[Task prompt] Scan the records for the string "diffraction"; copy each line where it occurs.

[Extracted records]
* * * * * * * * *

Computed values

AlGa2P3 in Cm, (010)-plane biaxial strain: +2%
functional: GFN1-xTB (tight binding)
volume: 22.7 Å³/atom

GaMnSSb in R3m
functional: r²SCAN
remark: not the ground state
volume: 25.7 Å³/atom

Mg2S4Si in P-3m1, uniaxial strain ε = -2% along [11-20]
functional: GGA-PBEsol
volume: 19.5 Å³/atom

Al9Cu4Pt2 in P-3m1
functional: GGA-PBEsol
volume: 15.1 Å³/atom

magnesium pyrovanadate in C2/m
functional: SevenNet-0 (machine-learned potential)
volume: 12.6 Å³/atom
lab value: Mg2V2O7 (P-1): volume 12.13 Å³/atom (diffraction)

F3In2 in C2/m
functional: GGA-PBEsol
volume: 18.0 Å³/atom

Hg2ZnTe3 in Immm
functional: SevenNet-0 (machine-learned potential)
volume: 27.6 Å³/atom

alpha-nickel(II) sulfide
functional: r²SCAN
volume: 13.1 Å³/atom
lab value: volume 13.71 Å³/atom (300 K, diffraction)

BrI3Mg4Se2 in Cm
functional: r²SCAN+D3(BJ)
volume: 27.3 Å³/atom

Tl2S in P-3m1
functional: rMS-RPBEl
volume: 35.3 Å³/atom
lab value: volume 28.71 Å³/atom (diffraction)

Mg3S2Se in Cc
functional: DFT-LDA
volume: 23.6 Å³/atom

C8H20Cu2I2N4S4 in P-1, at 0.5 GPa
functional: MACE-MPA-0+D3(BJ) (machine-learned potential)
volume: 12.3 Å³/atom
lab value: C8H20Cu2I2N4S4 (P-1) at ambient pressure: volume 12.75 Å³/atom (296 K, diffraction)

* * * * * * * * *

[Response to this task]
lab value: Mg2V2O7 (P-1): volume 12.13 Å³/atom (diffraction)
lab value: volume 13.71 Å³/atom (300 K, diffraction)
lab value: volume 28.71 Å³/atom (diffraction)
lab value: C8H20Cu2I2N4S4 (P-1) at ambient pressure: volume 12.75 Å³/atom (296 K, diffraction)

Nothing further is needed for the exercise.